One of Scotland’s newest distilleries is offering whisky lovers a chance to create their own special single malt to suit their own taste.
Holyrood distillery in Edinburgh, which will be the first single malt distillery in the capital for almost 100 years when it opens in July, is making 100 casks available through The Holyrood Cask Programme.
In an innovative move, it is offering single malt connoisseurs the chance to customise the flavour of their whisky.
This process will start with a flavour consultation with head distiller, Dr Jack Mayo, and co-founder David Robertson, whose long-running career in the industry has included a spell as master distiller at The Macallan.
The discussion will allow the buyer to choose how long the barley is dried and roasted; which yeasts are used for fermentation; the distillation approach and distillation date; and the type of cask for maturation, including its oak species, size and previous fill.
The distillery is focusing on four core flavours – smoky, spicy, sweet and fruity/floral – with cask purchasers able to tailor their choices around those flavours or explore something different.
Three barrel types are available at up to £10,500. The cost includes flavour consultation, whisky creation, the cask, storage for ten years, sampling, insurance, labelling and bottling.
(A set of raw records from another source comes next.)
Computed values

Within r²SCAN+rVV10, Bi8OsSb3S16Br4 in C2/m is found to have a shear modulus of 26 GPa and an E of 66 GPa.
Within r²SCAN, ScZnGa2 in P4/mmm is found to have a shear modulus of 66 GPa and an E of 160 GPa.
Within r²SCAN, dicobalt nitride in P4/mmm is found to have a shear modulus of 110 GPa and an E of 280 GPa.
Pd5Pt3 in R-3m was studied in r²SCAN, where its shear modulus equals 62 GPa and its E equals 169 GPa.
RhCu7 in Fm-3m was studied in r²SCAN, where its shear modulus equals 56 GPa and its E equals 153 GPa.
Bi12Ta3MoO28 in P1 was studied in r²SCAN, where its shear modulus equals 53 GPa and its E equals 134 GPa.
Tl2SrTe2 in R-3m was studied in r²SCAN+rVV10, where its shear modulus equals 15 GPa and its E equals 38 GPa.
Within r²SCAN+rVV10, SeO2 in P42/mbc is found to have a shear modulus of 15 GPa and an E of 38 GPa.
Within r²SCAN, doubly ordered perovskite NaYNiWO6 is found to have a shear modulus of 72 GPa and an E of 186 GPa.
MnSi35C36 in P3m1 was studied in r²SCAN, where its shear modulus equals 177 GPa and its E equals 421 GPa.
Within GGA-PBEsol, Th5AsSe4 in Immm is found to have a shear modulus of 32 GPa and an E of 89 GPa.
Within r²SCAN+rVV10, BaCu in R-3m is found to have a shear modulus of 8 GPa and an E of 21 GPa.
Within r²SCAN+U, MoO(PO4) in P4/n is found to have a shear modulus of 47 GPa and an E of 109 GPa.
Within r²SCAN, Pd6Au5Bi in Immm is found to have a shear modulus of 37 GPa and an E of 103 GPa.
Within r²SCAN, HfZrIr in Pnma is found to have a shear modulus of 48 GPa and an E of 129 GPa.
Hg2GeSiP4 in I-4 was studied in r²SCAN, where its shear modulus equals 43 GPa and its E equals 109 GPa.
Ni6ZnSb in P-6m2 was studied in r²SCAN, where its shear modulus equals 76 GPa and its E equals 200 GPa.
Within r²SCAN+rVV10, Na2PtTe2 in Cmc21 is found to have a shear modulus of 10 GPa and an E of 28 GPa.
Within r²SCAN, La6MoO12 in R-3 is found to have a shear modulus of 54 GPa and an E of 141 GPa.
Within r²SCAN, HfOsSi in P-62m is found to have a shear modulus of 128 GPa and an E of 325 GPa.
Zr3Ru4Ga in P4/mmm was studied in GGA-PBEsol, where its shear modulus equals 90 GPa and its E equals 235 GPa.
cubic perovskite BaMoO3 was studied in r²SCAN, where its shear modulus equals 96 GPa and its E equals 245 GPa. Experimentally, BaMoO3 (Pm-3m) has a shear modulus of 94 GPa (cubic perovskite).
Within r²SCAN+U, double perovskite Ba2MnMoO6 in Fm-3m is found to have a shear modulus of 68 GPa and an E of 175 GPa.
Within r²SCAN, ilmenite-type lithium niobate in R-3 is found to have a shear modulus of 41 GPa and an E of 106 GPa. Experiment gives LiNbO3 (R3c) a Young's modulus of 170 GPa. Experiment gives LiNbO3 (trigonal, R3c) a shear modulus of 66.86 GPa (single crystal, 298 K, Hill average of single-crystal constants, adiabatic, ultrasonic pulse).
Within r²SCAN, NbIrZn in P-62m is found to have a shear modulus of 76 GPa and an E of 204 GPa.
Within r²SCAN, Ba2Pt4As2P in I-4m2 is found to have a shear modulus of 32 GPa and an E of 87 GPa.
tin(II) bromide iodide in Pnma was studied in r²SCAN+rVV10, where its shear modulus equals 9 GPa and its E equals 24 GPa.
Within r²SCAN, BaYAgSe3 in Cmcm is found to have a shear modulus of 24 GPa and an E of 62 GPa.
Within r²SCAN, PuScB4 in P6/mmm is found to have a shear modulus of 177 GPa and an E of 392 GPa.
LaAu2Si2 in I4/mmm was studied in r²SCAN, where its shear modulus equals 55 GPa and its E equals 144 GPa.
AgZn3GaS5 in P1 was studied in r²SCAN, where its shear modulus equals 29 GPa and its E equals 78 GPa.
Bi8Te9 in R-3m was studied in r²SCAN+rVV10, where its shear modulus equals 19 GPa and its E equals 47 GPa.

Mr Robertson said: “Normally, if you invest in buying a cask of whisky from a distillery, you are limited to their spirit perhaps with a choice of one or two cask types. But we’re flipping things on their head and giving buyers the chance to design the flavour. By working with me and Jack, they can have a hand in each step of the whisky’s journey and be in control of shaping how the whisky tastes.”
The last working distillery in the capital was the Edinburgh Distillery (aka Glen Sciennes) which closed in 1925.
The Holyrood distillery project cost approximately £6.7m, backed by £5.8m fundraising and will create 30 jobs. It is housed in a Class B listed building dating back to 1835 as part of one of the first railways in the UK.